▶ Task details
Using the Zamore v. Whitten opinion below, explain in one to three sentences why both sides filed motions after the jury's verdict at the second trial, and state what each side moved for.

═══ Text passage ═══

Zamore v. Whitten

Citation395 A.2d 435
Parties, 25 UCC Rep.Serv. 1245 Richard W. ZAMORE and Patricia Zamore v. George D. WHITTEN.
Decision Date04 December 1978
CourtSupreme Judicial Court of Maine (US)

Bernstein, Shur, Sawyer & Nelson by Peter J. Rubin (orally), Portland, for plaintiffs.

Bennett, Kelly & Zimmerman, P. A. by Peter H. Jacobs (orally), Peter J. DeTroy, III, Portland, for defendant.

Before ARCHIBALD, DELAHANTY and GODFREY, JJ., and DUFRESNE, A. R. J.

DUFRESNE, A. R. J. 1

Richard W. Zamore and Patricia Zamore, the husband and wife appellants, on August 15, 1973 brought suit against George D. Whitten, the appellee, in Superior Court, Cumberland County, to recover damages for the alleged breach by Whitten of a contract to purchase their seventy-five shares of stock in Walbridge Bros., (Walbridge), a Maine corporation, for the sum of $20,000.00. On April 1, 1975 the Zamores won a jury verdict in the amount of $10,000.00, which the presiding Justice subsequently set aside on timely motion, ordering a new trial on all issues. At the second trial, the jury again found in favor of the Zamores, but this time their verdict was $8,927.20. Both parties were dissatisfied with the result; so, Whitten moved for a judgment notwithstanding the verdict, while the Zamores made a motion for a new trial on the issue of damages. The Zamore motion was denied, but Whitten's motion was granted and judgment was entered for the defendant-appellee pursuant to the Court's order. The plaintiffs-appellants have filed timely an appeal from the judgment, contending that the rulings of the Court on the respective motions were erroneous.

We deny their appeal.

═══ Information ═══

DFT results

| formula | symmetry | system | method | computed band gap [eV] | experiment |
|---|---|---|---|---|---|
| tetragonal Br4Cd3F2 | I4/mmm | at 1.5 GPa | PBE | 1.9 | - |
| rhombohedral potassium hexafluoroarsenate | - | - | LDA | 4.7 | - |
| Ga2AlAs3 | Imm2 | on the lattice of Ga2AlP3 | HSE06@PBE | 1.9 | - |
| trigonal MoS2Te2W | P3m1 | +1.6% uniaxial strain along [1-100] | GW (G₀W₀@PBE) | 0.6 | - |
| monoclinic NbO8Ti3 | P2/m | +2% biaxial strain in the (010) plane, other dimensions held | PBE | 0.0 | - |
| tetragonal lithium tantalate | P4/mbm | - | rev-vdW-DF2 | 2.5 | LiTaO3 (R3c): band gap = 4.53 eV (powder, diffuse reflectance) |
| HfTi3Si4 | Pmn21 | Pmn21 order with 40% unlike pairs | PBE | 0.0 | - |
| Ge2SbAlSe5 | P3m1 | at 1 GPa | LDA | 0.2 | - |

{"formula": "monoclinic MoO₃", "sg": "#6", "xc": "r2SCAN+rVV10", "calculated energy gap [eV]": 0.12, "observed": "MoO3 (Pnma): band gap 2.9 eV"}
{"formula": "LiTaO2F2", "sg": "Cmmm", "xc": "HSE06", "calculated energy gap [eV]": 5.56}
{"formula": "orthorhombic CaY₂HfO₆", "sg": "#35", "xc": "HSE06", "calculated energy gap [eV]": 3.04}
{"formula": "tetragonal CsLa₂I₅", "sg": "#127", "xc": "HSE06+D3", "calculated energy gap [eV]": 0.64}
{"formula": "ZnSiO₃ ilmenite", "xc": "GW (G0W0@r2SCAN)", "calculated energy gap [eV]": 6.90}
{"formula": "tetragonal KBe₂F₅", "sg": "#80", "xc": "HSE06", "calculated energy gap [eV]": 9.29}
{"formula": "Mn2TeO6", "sg": "P42/mnm", "xc": "r2SCAN+U", "calculated energy gap [eV]": 1.07}
{"formula": "NbO-type WN", "case": "spin-paired calculation", "xc": "r2SCAN", "calculated energy gap [eV]": 0.00}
Computed values

YScFe2Ge2C (Cm) was studied in r²SCAN, where its shear modulus equals 68.3 GPa, its elastic modulus (E) equals 171 GPa, its Poisson's ratio equals 0.25, its ρ equals 6.08 g/cm³, its bulk modulus of elasticity equals 114 GPa and its universal elastic anisotropy index equals 0.55. As measured, KB6 (Pm-3m) has a density of 2.29 g/cm³ (CaB6 type, cubic, liquid displacement). potassium hexaboride (Pm-3m) was studied in r²SCAN, where its shear modulus equals 113 GPa, its elastic modulus (E) equals 267 GPa, its Poisson's ratio equals 0.18, its ρ equals 2.31 g/cm³, its bulk modulus of elasticity equals 139 GPa and its universal elastic anisotropy index equals 0.55. Within r²SCAN, Y2ScRu (Pnma) is found to have a shear modulus of 31.2 GPa, an elastic modulus (E) of 81.0 GPa, a Poisson's ratio of 0.30, a ρ of 5.36 g/cm³, a bulk modulus of elasticity of 66.1 GPa and a universal elastic anisotropy index of 0.12. ScZr2Ga (P4/mmm) was studied in r²SCAN, where its shear modulus equals 42.8 GPa, its elastic modulus (E) equals 110 GPa, its Poisson's ratio equals 0.29, its ρ equals 6.03 g/cm³, its bulk modulus of elasticity equals 85.6 GPa and its universal elastic anisotropy index equals 0.58. CeMoBO6 (P21/c) was studied in r²SCAN+U, where its shear modulus equals 38.0 GPa, its elastic modulus (E) equals 100 GPa, its Poisson's ratio equals 0.32, its ρ equals 4.98 g/cm³, its bulk modulus of elasticity equals 88.4 GPa and its universal elastic anisotropy index equals 0.73. When MgFe2O4 (Fd-3m) is measured, the density is 4.52 g/cm³ (spinel, X-ray density) and the bulk modulus is 182 GPa (inverse spinel, powder). When MgFe2O4 (alloy, Fd-3m) is measured, the shear modulus is 80.1 GPa (ultrasonics at 300 MPa). Within r²SCAN+U, magnesium ferrite (Fd-3m) is found to have a shear modulus of 74.0 GPa, an elastic modulus (E) of 194 GPa, a Poisson's ratio of 0.31, a ρ of 4.38 g/cm³, a bulk modulus of elasticity of 174 GPa and a universal elastic anisotropy index of 0.66. Within r²SCAN, Na4Mg3H10 (I4/mmm) is found to have a shear modulus of 28.5 GPa, an elastic modulus (E) of 67.8 GPa, a Poisson's ratio of 0.19, a ρ of 1.47 g/cm³, a bulk modulus of elasticity of 36.2 GPa and a universal elastic anisotropy index of 0.05. MgBeTe2 (Pmn21) was studied in r²SCAN+rVV10, where its shear modulus equals 22.5 GPa, its elastic modulus (E) equals 58.2 GPa, its Poisson's ratio equals 0.30, its ρ equals 4.36 g/cm³, its bulk modulus of elasticity equals 47.2 GPa and its universal elastic anisotropy index equals 0.66. Sr6PtAu5 (Cmmm) was studied in r²SCAN, where its shear modulus equals 20.5 GPa, its elastic modulus (E) equals 53.6 GPa, its Poisson's ratio equals 0.31, its ρ equals 8.74 g/cm³, its bulk modulus of elasticity equals 46.1 GPa and its universal elastic anisotropy index equals 0.01. Sr6IrPd (C2/m) was studied in r²SCAN+rVV10, where its shear modulus equals 11.3 GPa, its elastic modulus (E) equals 28.1 GPa, its Poisson's ratio equals 0.25, its ρ equals 4.11 g/cm³, its bulk modulus of elasticity equals 17.8 GPa and its universal elastic anisotropy index equals 0.50. Within r²SCAN, Mg2Pd5 (C2/c) is found to have a shear modulus of 45.0 GPa, an elastic modulus (E) of 121 GPa, a Poisson's ratio of 0.35, a ρ of 9.00 g/cm³, a bulk modulus of elasticity of 134 GPa and a universal elastic anisotropy index of 0.74. Within r²SCAN+rVV10, KEuS2 (R-3m) is found to have a shear modulus of 25.4 GPa, an elastic modulus (E) of 63.3 GPa, a Poisson's ratio of 0.25, a ρ of 3.94 g/cm³, a bulk modulus of elasticity of 41.5 GPa and a universal elastic anisotropy index of 0.64. GaV3O8 (Cm) was studied in r²SCAN+U, where its shear modulus equals 62.3 GPa, its elastic modulus (E) equals 164 GPa, its Poisson's ratio equals 0.32, its ρ equals 4.26 g/cm³, its bulk modulus of elasticity equals 144 GPa and its universal elastic anisotropy index equals 0.27. MnNi5 (Amm2) was studied in r²SCAN, where its shear modulus equals 83.0 GPa, its elastic modulus (E) equals 217 GPa, its Poisson's ratio equals 0.31, its ρ equals 8.74 g/cm³, its bulk modulus of elasticity equals 190 GPa and its universal elastic anisotropy index equals 0.29. Within r²SCAN, La2CoNi3Sb4 (P-4m2) is found to have a shear modulus of 47.4 GPa, an elastic modulus (E) of 123 GPa, a Poisson's ratio of 0.30, a ρ of 8.15 g/cm³, a bulk modulus of elasticity of 101 GPa and a universal elastic anisotropy index of 0.09. Pd3Cu4Ag (I4/mmm) was studied in r²SCAN, where its shear modulus equals 49.8 GPa, its elastic modulus (E) equals 135 GPa, its Poisson's ratio equals 0.36, its ρ equals 10.5 g/cm³, its bulk modulus of elasticity equals 161 GPa and its universal elastic anisotropy index equals 5.0. Within r²SCAN, CaMgIn5 (P4/mmm) is found to have a shear modulus of 16.7 GPa, an elastic modulus (E) of 43.9 GPa, a Poisson's ratio of 0.32, a ρ of 5.77 g/cm³, a bulk modulus of elasticity of 40.0 GPa and a universal elastic anisotropy index of 0.81. Y3NiAl5 (P-62m) was studied in r²SCAN, where its shear modulus equals 65.5 GPa, its elastic modulus (E) equals 157 GPa, its Poisson's ratio equals 0.20, its ρ equals 4.24 g/cm³, its bulk modulus of elasticity equals 86.9 GPa and its universal elastic anisotropy index equals 0.41. Within r²SCAN+U, Fe(SeO3)2 (P2_1/c) is found to have a shear modulus of 19.7 GPa, an elastic modulus (E) of 47.9 GPa, a Poisson's ratio of 0.22, a ρ of 3.86 g/cm³, a bulk modulus of elasticity of 24.4 GPa and a universal elastic anisotropy index of 4.8. Within r²SCAN, AgCuIn10S16 (P-4m2) is found to have a shear modulus of 25.5 GPa, an elastic modulus (E) of 68.5 GPa, a Poisson's ratio of 0.35, a ρ of 4.82 g/cm³, a bulk modulus of elasticity of 74.3 GPa and a universal elastic anisotropy index of 1.5. In experiments on Ni3C (trigonal, R-3c), the density is 7.957 g/cm³. rhombohedral nickel carbide was studied in r²SCAN, where its shear modulus equals 71.3 GPa, its elastic modulus (E) equals 193 GPa, its Poisson's ratio equals 0.35, its ρ equals 8.15 g/cm³, its bulk modulus of elasticity equals 217 GPa and its universal elastic anisotropy index equals 0.66. Within r²SCAN, SrZnSn (P6_3/mmc) is found to have a shear modulus of 33.6 GPa, an elastic modulus (E) of 80.0 GPa, a Poisson's ratio of 0.19, a ρ of 5.33 g/cm³, a bulk modulus of elasticity of 40.5 GPa and a universal elastic anisotropy index of 0.57. Within r²SCAN, Sc3Cu4Ge2 (P-62m) is found to have a shear modulus of 63.7 GPa, an elastic modulus (E) of 161 GPa, a Poisson's ratio of 0.27, a ρ of 6.23 g/cm³, a bulk modulus of elasticity of 114 GPa and a universal elastic anisotropy index of 0.23. Within r²SCAN, LaMn2Al10 (Cmcm) is found to have a shear modulus of 61.8 GPa, an elastic modulus (E) of 149 GPa, a Poisson's ratio of 0.21, a ρ of 3.97 g/cm³, a bulk modulus of elasticity of 85.6 GPa and a universal elastic anisotropy index of 0.14. Within r²SCAN, Ca3Rh (Pnma) is found to have a shear modulus of 16.9 GPa, an elastic modulus (E) of 43.2 GPa, a Poisson's ratio of 0.28, a ρ of 3.13 g/cm³, a bulk modulus of elasticity of 31.1 GPa and a universal elastic anisotropy index of 0.44. Within r²SCAN+U, BiMnTeO6 (P2_1/c) is found to have a shear modulus of 56.1 GPa, an elastic modulus (E) of 144 GPa, a Poisson's ratio of 0.29, a ρ of 6.88 g/cm³, a bulk modulus of elasticity of 107 GPa and a universal elastic anisotropy index of 0.90. Ca3Mg11 (Immm) was studied in r²SCAN, where its shear modulus equals 12.3 GPa, its elastic modulus (E) equals 32.6 GPa, its Poisson's ratio equals 0.32, its ρ equals 1.68 g/cm³, its bulk modulus of elasticity equals 30.5 GPa and its universal elastic anisotropy index equals 1.8. BaAl(PO4)2 (P-3m1) was studied in r²SCAN, where its shear modulus equals 45.5 GPa, its elastic modulus (E) equals 116 GPa, its Poisson's ratio equals 0.27, its ρ equals 3.62 g/cm³, its bulk modulus of elasticity equals 72.9 GPa and its universal elastic anisotropy index equals 0.86. Within r²SCAN, HfCrB4 (Cmmm) is found to have a shear modulus of 224 GPa, an elastic modulus (E) of 521 GPa, a Poisson's ratio of 0.16, a ρ of 8.53 g/cm³, a bulk modulus of elasticity of 256 GPa and a universal elastic anisotropy index of 0.07. Within r²SCAN+rVV10, SrLaCuSe2S (Cmcm) is found to have a shear modulus of 27.5 GPa, an elastic modulus (E) of 70.5 GPa, a Poisson's ratio of 0.28, a ρ of 5.36 g/cm³, a bulk modulus of elasticity of 53.7 GPa and a universal elastic anisotropy index of 0.92. Within r²SCAN, CaLa2HfO6 (R3) is found to have a shear modulus of 59.3 GPa, an elastic modulus (E) of 152 GPa, a Poisson's ratio of 0.28, a ρ of 6.63 g/cm³, a bulk modulus of elasticity of 106 GPa and a universal elastic anisotropy index of 0.40. YSc5 (P-62m) was studied in r²SCAN, where its shear modulus equals 33.8 GPa, its elastic modulus (E) equals 83.8 GPa, its Poisson's ratio equals 0.24, its ρ equals 3.30 g/cm³, its bulk modulus of elasticity equals 53.3 GPa and its universal elastic anisotropy index equals 0.17.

═══

▶ Solution for this task
Both parties were dissatisfied with the second jury's verdict of $8,927.20 in favor of the Zamores. Whitten therefore moved for a judgment notwithstanding the verdict, while the Zamores made a motion for a new trial on the issue of damages.